I’m the farthest thing from a scientist, but I have tremendous respect for those who can work that side of the brain. What I admire about scientists is how they draw conclusions. They don’t work much with feelings. They work with facts.
I recently spoke at a large university and talked with the students about negative self-talk. (If you’ve seen me speak, you’ve probably heard me talk about the “mental heckler.”) So many of them doubt their ability to compete at this high level institution. They fear the workload and question their social skills. In spite of their previous academic success, a lot of these folks are really insecure.

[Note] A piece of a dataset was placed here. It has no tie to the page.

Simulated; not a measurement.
{"formula": "Ca3MgTe4", "space_group": "P4/mmm", "property": "surface energy and band edges", "of": {"face": "(1 1 1)", "termination": "half a plane of MgTe, with CaTe at 0.74 Å beneath it as cut"}, "method": {"name": "r²SCAN+rVV10 on a slab, with HSE06 for the band edges that are marked so", "program": "dft", "known_error": "In our tests on ten faces, ionisation energies were on average 0.4 eV off in HSE06 and 0.8 in r²SCAN, and up to 1.1 and 1.7 too low (MgO), and seven faces' affinities 0.3 and 0.4 eV off on average, and up to 0.9 and 1.2; the surface energy is untested."}, "notes": ["The cut leaves half of one plane on each side, and a face that ends in a whole plane can have very different values.", "The cut breaks 8.7 Ca–Te (3.07 to 3.13 Å) and 3.7 Mg–Te (3.00 to 3.13 Å) bonds per nm², for the two new faces together.", "The slab is bare and stoichiometric. A learned potential (PET-OMat) chose its cut and starting positions, from which r²SCAN+rVV10 relaxed it, with its middle held. A reconstruction may have been missed.", "The remaining notes are on the crystal's structure and ground state.", "The gap in r²SCAN+rVV10 is typically 20 to 30% too narrow, by our tests.", "With spin–orbit coupling a gap in r²SCAN+rVV10 is usually too narrow, so it needn't be nearer the real one than the gap without."], "values": {"surface_energy_J_per_m2": 0.53, "ionisation_energy_eV": 4.82, "electron_affinity_eV": 2.97, "ionisation_energy_hse06_eV": 4.98, "electron_affinity_hse06_eV": 2.9, "gap_at_face_eV": 1.84, "tensile_surface_stress_averaged_over_directions_N_per_m": 0.6, "outer_atoms_move_out_from_slab_middle_A": {"Mg": -0.56, "Te": -0.13}}, "structure": {"cell": {"a": 4.432, "c": 12.46}, "sites": [["Ca", "1a", 0, 0, 0], ["Ca", "2h", 0.5, 0.5, 0.2533], ["Mg", "1b", 0, 0, 0.5], ["Te", "1c", 0.5, 0.5, 0], ["Te", "1d", 0.5, 0.5, 0.5], ["Te", "2g", 0, 0, 0.259]], "relaxed_in": "r²SCAN+rVV10", "starting_structure": "a calculated one from the Alexandria database", "slab": {"atoms": 96, "thickness_A": 18.2, "surface_cell": {"a": 6.27, "b": 25.7, "gamma": 90.0}}}, "ground_state": {"method": "r²SCAN+rVV10", "program": "dft", "energy_above_hull_meV_per_atom": 36, "magnetic_order": "none"}, "notes_on_the_results": {"notes": ["The values leave out spin–orbit coupling, which takes the crystal's gap from 1.84 to 1.57 eV, and can move both band edges.", "Another cut of this face gives 0.52 J/m², as the mean of its two sides."]}, "run_times": {"this_property": ["The learned potential PET-OMat, first guess at the structure, which DFT may not use (8 atoms): 10 s on 4 vCPUs (AMD EPYC).", "The learned potential PET-OMat, screening and relaxations of candidate slabs, 3 runs (at most 128 atoms): from 30 s (1 face) to 4.5 min (14 faces) on 16 vCPUs (AMD EPYC), summing to 6.5 min.", "r²SCAN+rVV10 single point, 10 runs (cell with vacuum): from 14 s (32 atoms, 8 k-points) to 91 s (96 atoms, 4 k-points) on 16 vCPUs, summing to 7.4 min.", "r²SCAN+rVV10 single point, 13 runs: from 9 s (8 atoms, 50 k-points) to 44 s (32 atoms, 2 k-points, cell with vacuum) on 4 vCPUs (Intel Xeon), summing to 5.4 min.", "r²SCAN+rVV10 relaxation in a fixed cell, 9 runs (cell with vacuum): from 11 s (16 atoms, 16 k-points, 4 steps) to 65 s (48 atoms, 9 k-points, 5 steps) on 16 vCPUs, summing to 6.0 min.", "r²SCAN+rVV10 relaxation in a fixed cell (8 atoms, 16 k-points, cell with vacuum, 4 steps): 24 s on 4 vCPUs (Intel Xeon).", "r²SCAN+rVV10 single point with band energies, 5 runs (cell with vacuum): from 9 s (16 atoms, 25 k-points, bands at 23 k-points) to 2.4 min (32 atoms, 15 k-points, bands at 26 k-points) on 16 vCPUs, summing to 7.0 min.", "r²SCAN+rVV10 single point with band energies (8 atoms, 36 k-points, bands at 1 k-point): 9 s on 4 vCPUs (Intel Xeon).", "HSE06 single point with band energies (8 atoms, 36 k-points, bands at 2 k-points): 7 s on 16 vCPUs (AMD EPYC).", "HSE06 single point, 5 runs (cell with vacuum): from 12 s (8 atoms, 9 k-points) to 1.9 min (64 atoms, 2 k-points) on 16 vCPUs, summing to 3.4 min.", "Together these used 8.5 vCPU-hours.", "These runs were for 5 cuts of its faces together."]}}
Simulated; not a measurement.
{"formula": "TaNb2W", "space_group": "P4/mmm", "property": "optical response and colour of a metal", "method": {"name": "r²SCAN", "program": "our DFT code", "known_error": "In our tests on 21 metals, its reflectance near 633 nm missed the measured one by 4 percentage points in the median, but by 19 to 28 in copper, TiN and AuAl₂, and in an earlier test by 38 in VN."}, "notes": ["The spectrum is that of independent particles, without local fields or spin–orbit coupling. The free electrons' damping isn't calculated, but taken as 0.1 eV. The transitions between bands are smeared by 0.1 eV, and their lifetimes, which would smooth peaks and dips, are left out.", "A reflectance is a flat surface's at normal incidence, and the colour is that of its mirror reflection in daylight. They and ε are means over polarisations. The film is free-standing and has that mean ε, and the sunlight is AM1.5G. The sphere is far smaller than the wavelength, and a value for a range is a mean over photon energy.", "The lowest plasmon is taken as the first energy at which ε₁ rises through zero with an ε₂ under 2, or under 5 if that zero is sharp. The strongest peak of energy loss can lie far higher. Over 8 eV ε₁ often grazes zero, so the plasmon can be many eV wide, and another zero could have counted. Its energy hasn't been tested against measurement."], "caution": "The crystal's structure or ground state is in some doubt; see the notes after the results.", "values": {"unscreened_plasma_energy_of_free_electrons_eV": 8.15, "least_unscreened_plasma_energy_over_polarisations_eV": 7.97, "polarisation_of_plasmon_and_onset": "none, as they are those of the mean ε", "lowest_plasmon_eV": 11.84, "interband_onset_eV": null, "reflectance_percent": {"450 nm": 53, "550 nm": 54, "633 nm": 55, "650 nm": 55}, "permittivity_at_633_nm": {"ε1": -0.35, "ε2": 21}, "interband_ε2": {"0.5 eV": 22, "0.75 eV": 27, "1 eV": 15, "1.25 eV": 13, "1.5 eV": 14, "2 eV": 20, "3 eV": 20, "5 eV": 23}, "plasmonic_quality_−ε1/ε2_at_633_nm": 0.02, "colour_CIELAB": {"L*": 78, "a*": 1, "b*": 1, "C*": 1}, "sunlight_absorbed_by_an_opaque_piece_percent": 34, "daylight_through_a_10_nm_film_percent": 21, "width_of_hyperbolic_range_eV": 0.0, "absorption_of_a_small_sphere_in_water_um2_per_um3": {"400 to 700 nm": 12, "700 to 1350 nm": 5.3}, "mean_interband_ε2_from_800_to_2500_nm": 18}, "structure": {"cell": {"a": 3.255, "c": 6.571}, "sites": [["Ta", "1a", 0, 0, 0], ["Nb", "2h", 0.5, 0.5, 0.2583], ["W", "1b", 0, 0, 0.5]], "relaxed_in": "r²SCAN", "starting_structure": "a calculated one from the Alexandria database"}, "ground_state": {"method": "r²SCAN", "program": "our DFT code", "energy_above_hull_meV_per_atom": 41, "magnetic_order": "none"}, "repeats": [{"of": "a metal's optical spectrum", "report": ["Where the record gives no value, any figure that this repeat has for it isn't a value either.", "Optical spectrum by independent particles, in VASP with r²SCAN, on the structure that r²SCAN relaxed in our DFT code, without local fields or spin–orbit coupling. It takes from our DFT code what the highest bands add to ε₁. The free electrons' damping isn't calculated, but taken as 0.1 eV. VASP smears the transitions by 0.19 eV, against 0.1 in our DFT code, so more of the lowest ones' absorption can show at 0.5 eV.", "The free electrons' plasma energy is 8.05 eV (8.2 across c and 7.8 along c). The mean ε₁ first rises through zero at 2.12 eV, but with an ε₂ of 20 that is too damped to count as a plasmon. The lowest zero that is sharp, or has little loss, is the plasmon at 14.21 eV.", "The transitions between bands give a mean ε₂ of 31 at 0.5 eV, 18 at 1 eV, 19 at 2 eV, 20 at 3 eV and 22 at 5 eV. Up to 8 eV, it has peaks of 20 at 2.4 eV and 23 at 5.1 eV. It is already over 1 at 0.3 eV, the lowest energy that is looked at, so no onset is given. A clear window, in which it stays under 1 just above the plasmon, is looked for only where the plasmon lies under 5 eV.", "At 633 nm (1.96 eV) the mean ε is −1.4 + 20i, so that −ε₁/ε₂ is 0.07, and a flat surface reflects 55%, as a mean over polarisations.", "It reflects 53% at 450 nm, 53% at 550 nm and 55% at 650 nm. In daylight that is a lightness L* of 78, with a* = 1 (red is positive and green negative) and b* = 1 (yellow is positive and blue negative), for a chroma of 1.", "An opaque piece absorbs 34% of sunlight (AM1.5G), and a free film 10 nm thick, with its ε averaged over directions, would pass 22% of daylight.", "A sphere of it in water, far smaller than the wavelength, has a cross-section for absorption, in μm² for each μm³, of 13 from 400 to 700 nm and 5.1 from 700 to 1350 nm, as means over photon energy. It has no strong, clear peak between 0.5 and 5 eV. The sphere's plasmon needs ε₁ near −3.5 and a small ε₂.", "From 800 to 2500 nm the transitions between bands give a mean ε₂ of 19. Within that range their ε₂ is 31 at 0.5 eV, 25 at 0.75 eV, 18 at 1 eV, 14 at 1.25 eV and 15 at 1.5 eV.", "From 1.96 eV to 2.17 eV, ε₁ is negative for one polarisation and positive for another, and that is the widest of several such stretches. But to count as hyperbolic it has to be larger in size than ε₂ in both, and no such range is 0.05 eV wide. Within that stretch it comes nearest at 2.08 eV, where ε is −0.90 + 19i across c and 0.89 + 21i along c.", "These values are from the mean of the spectra on several k-meshes, whose plasma energies are 8.0, 8.0 and 8.1 eV."]}], "notes_on_the_results": {"notes": ["The free electrons' plasma energy is 8.15 eV (8.2 across c and 8.0 along c). The mean ε₁ first rises through zero at 2.10 eV, but with an ε₂ of 21 that is too damped to count as a plasmon. The lowest zero that is sharp, or has little loss, is the plasmon at 11.84 eV.", "Up to 8 eV, the mean ε₂ of the transitions between bands has local peaks of 20 at 2.1 eV and 24 at 5.1 eV. It is already over 1 at 0.3 eV, the lowest energy that is looked at, so no onset is given. A clear window, in which it stays under 1 just above the plasmon, is looked for only where the plasmon lies under 5 eV.", "At 633 nm, by axis, ε is −1.0 + 21i across c and 0.94 + 21i along c.", "Between 0.5 and 5 eV, a small sphere of it in water absorbs with its most prominent peak at 3.88 eV, where its cross-section for each volume is 28 μm² per μm³ and ε is 0.61 + 13i for the polarisation that absorbs most. The sphere's plasmon needs ε₁ near −3.5 and a small ε₂.", "From 1.82 eV to 2.30 eV, ε₁ is negative for one polarisation and positive for another, and that is the widest of several such stretches. But to count as hyperbolic it has to be larger in size than ε₂ in both, and no such range is 0.05 eV wide. Within that stretch it comes nearest at 1.97 eV, where ε is −0.97 + 21i across c and 0.99 + 21i along c.", "The remaining notes are on the crystal's structure and ground state.", "Another structure of this formula, one from OQMD in space group F-43m, lies 21 meV per atom below the crystal."]}, "run_times": {"this_property": ["Our DFT code, r²SCAN single point with independent-particle optics (4 atoms, 968 k-points, 484-point k-mesh for the optics, 70 bands, k·p interpolation between the k-points): 45 s on 4 vCPUs (Intel Xeon)."]}}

Scientists, I explained, form hypotheses, but they don’t draw conclusions based on their feelings. They use a systematic approach to obtaining truth. First they conduct an experiment. Then they analyze the data. Finally, a conclusion is drawn. In other words, instead of accepting their hunch as absolute truth, they take action with an outcome in mind, and then see what happens.
I think that’s a great way for us to measure ourselves. We need to approach life as an experiment. We need to put ourselves out there, pursue goals with everything we’ve got and then see how we do. Only then will we know the truth about our ability.
Think you’re not good enough? Think you’ll get rejected? Think you’ll fail? Prove it. Conduct an experiment. Take action and get the facts.
My hypothesis: You’re better than you think.